INSTRUCTIONS FOR THE TASK → In the text on changing the value of variables, which debug command is used to identify the line number of a variable that is not on the current line?

--- EXTRACT PROVIDED Enclosed Below ---

You can change the value of variables by using the EVAL command with an assignment operator. Unless the variable is on the current line, you must first qualify the variable that you want to change by identifying its line number using the QUAL debug command. Refer to Displaying Variables and Expressions for a description of how to use the QUAL debug command. To change the value of the variable, type:
EVAL variable-name = value
on the debug command line. variable-name is the name of the variable that you want to change and value is an identifier, literal, or constant value that you want to assign to variable variable-name. For example,
EVAL COUNTER=3
changes the value of COUNTER to 3 and shows
COUNTER=3 = 3
on the message line of the Display Module Source display.
You can use the EVAL debug command to assign numeric, alphabetic, alphanumeric, DBCS, boolean, floating-point, and date-time data to variables provided they match the definition of the variable.
If the value that is assigned to a variable is a character string, the following rules apply:
The following are examples of how various type of data can be assigned to variables using the EVAL debug command.

--- End of Enclosed EXTRACT PROVIDED ---
--- EXTRACTED ENTRIES Enclosed Below ---

Compound & Symmetry & Theory & Heat of formation [eV per atom] \\
\hline
Be$_2$Ca$_3$Si$_3$ & Cmcm & ML-DFT (r2SCAN) & -0.4 \\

the zinc scandium oxide Zn2Sc2O5 in #160 was studied in ML-DFT-r2SCAN, where its shear elastic modulus equals 55 GPa. Within ML-DFT-r2SCAN, the silver lutetium oxide Ag5Lu2O6 in #162 is found to have a bulk modulus of 111 GPa. Within ML-DFT-r2SCAN, Tl(BF4)F in #2 is found to have a hole eff. mass of 4.5 m₀. Si6Hf in #166 was studied in ML-DFT-r2SCAN, where its enthalpy of formation equals -0.05 eV atom⁻¹. Sb incorporated on the S sublattice in gallium sulfide GaS in #160 (at the chemical potential limit most favorable to the defect) was studied in ML-r2SCAN+rVV10 with HSE06 band edges (remark: further charges may be stable), where its energy of defect formation with the Fermi level at the gap centre equals 0.92 eV. Within ML-DFT-r2SCAN, ZnGa2B28 in P1 is found to have an electron effective mass of 0.76 m₀. Within ML-DFT-PBEsol, the magnesium barium nickel hydride MgBaNi2H6 in #225 is found to have a bulk resistivity at room temperature of 6.4 μΩ·cm. Within ML-DFT (LDA), Ga4As3 in Immm is found to have an enthalpy of formation of -0.12 eV atom⁻¹.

{"formula": "YCoB2O6", "sg": "R-3", "xc": "ML-r2SCAN+U+rVV10", "me* [m_0]": 3.3}
{"formula": "Cr", "sg": "Im-3m", "case": "dilute Ru solute", "xc": "ML-r²SCAN", "solution energy relative to the elemental solute [eV]": 0.41}
{"formula": "Zn5Ge3(11-20) surface", "sg": "R-3m, #166", "xc": "ML-r²SCAN", "surface energy σ [J/m2]": 0.57}
{"formula": "InAs0.3125P0.6875/Al0.375Ga0.625Sb heterojunction grown on InAs(001)", "xc": "ML-HSE06 + SOC", "remark": "this method failed a lab check", "electron barrier from the first layer into the second layer [eV]": 0.94}
{"formula": "LaTiSi2", "sg": "Cmcm", "xc": "ML-r²SCAN", "predicted bandgap energy [eV]": 0.00}
{"formula": "Pb(BrO3)2", "sg": "Cc, #9", "xc": "ML-r²SCAN", "high-frequency dielectric constant": 3.61}
{"formula": "Sn3Ge4S", "sg": "I4/mcm, #140", "xc": "ML-r2SCAN+rVV10", "incompressibility [GPa]": 56}
{"formula": "CoC4", "sg": "Pmmm, #47", "case": "Co vacancy hopping, path: the easiest", "xc": "ML-r2SCAN on a learned potential's paths", "migration barrier [eV]": 1.78}
{"formula": "La4PtTe2Se", "sg": "I-42d, #122", "xc": "ML-HSE", "predicted bandgap energy [eV]": 0.00}
{"formula": "SrCaMn2O6", "sg": "Cmmm, #65", "xc": "ML-HSE", "predicted bandgap energy [eV]": 1.91}
{"formula": "La3BaO(101) surface", "sg": "Imma, #74", "xc": "ML-r²SCAN", "r2SCAN-calculated sulfur adsorption energy ΔE_S [eV]": -3.79}
{"formula": "Ba4Al2TiTeO12", "sg": "R-3m", "xc": "ML-HSEsol", "predicted bandgap energy [eV]": 3.64}
{"formula": "Ba2SiGeP2N2", "sg": "C2/c, #15", "xc": "ML-HSE", "high-frequency dielectric constant": 6.30}
{"formula": "R-3m GeSb2Te4(0001) on P42/mnm SnO2(101)", "xc": "ML-r2SCAN+rVV10", "remark": "this method failed a lab check", "work of separation [J/m2]": 0.43}
{"formula": "cubic TiN(100)/ilmenite-type CaSnO3(10-14)", "xc": "ML-r2SCAN+rVV10 with HSE06 band edges", "remark": "this method failed a lab check", "Schottky barrier Φn [eV]": 0.48}
{"formula": "Sc2Pt3In2", "sg": "C2/m, #12", "xc": "ML-r²SCAN", "incompressibility [GPa]": 123}
{"formula": "Ti3Pt7", "sg": "C2/m, #12", "xc": "ML-r²SCAN", "intraband plasma frequency [eV]": 2.37}
{"formula": "interface between Hf0.9Mg0.1O1.9 and GaAs", "xc": "ML-r2SCAN with hybrid band edges", "remark": "a learned potential made the glass; this method failed a lab check", "conduction band offset (barrier for electrons) [eV]": 2.13}
{"formula": "BaYI5(111) surface", "sg": "C2/c, #15", "xc": "ML-r²SCAN", "surface energy σ [J/m2]": 0.12}
{"formula": "K2UGeO6", "sg": "P42/m, #84", "case": "v_U (q = 0), U-rich", "xc": "ML-r²SCAN", "defect formation enthalpy ΔHf [eV]": 15.53}
{"formula": "Ba8RhPd2", "sg": "C2/m", "case": "(20-1) surface", "xc": "ML-RPBE", "RPBE adsorption energy of H [eV]": -0.45}
{"formula": "a-SiO2/a-HfO2 (oxide layer: 75% Rb + 25% Ho)", "xc": "ML-r²SCAN", "remark": "a learned potential made the glass; this method failed a lab check; the HfO2 is largely crystalline", "ΔVT [V]": -1.709}
{"formula": "orthorhombic Cd2GeAs4(100)/tetragonal SrWO4(112)", "xc": "ML-r2SCAN+rVV10 with HSE06 band edges", "hole barrier from the film into the substrate [eV]": 3.83}
{"formula": "YSn3 contact to β-Ga2O3(001)", "xc": "ML-r2SCAN with HSE06 band edges", "remark": "this method failed a lab check", "Schottky barrier Φn [eV]": 0.10}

--- End of Enclosed EXTRACTED ENTRIES ---

WRITTEN RESPONSE → The QUAL debug command.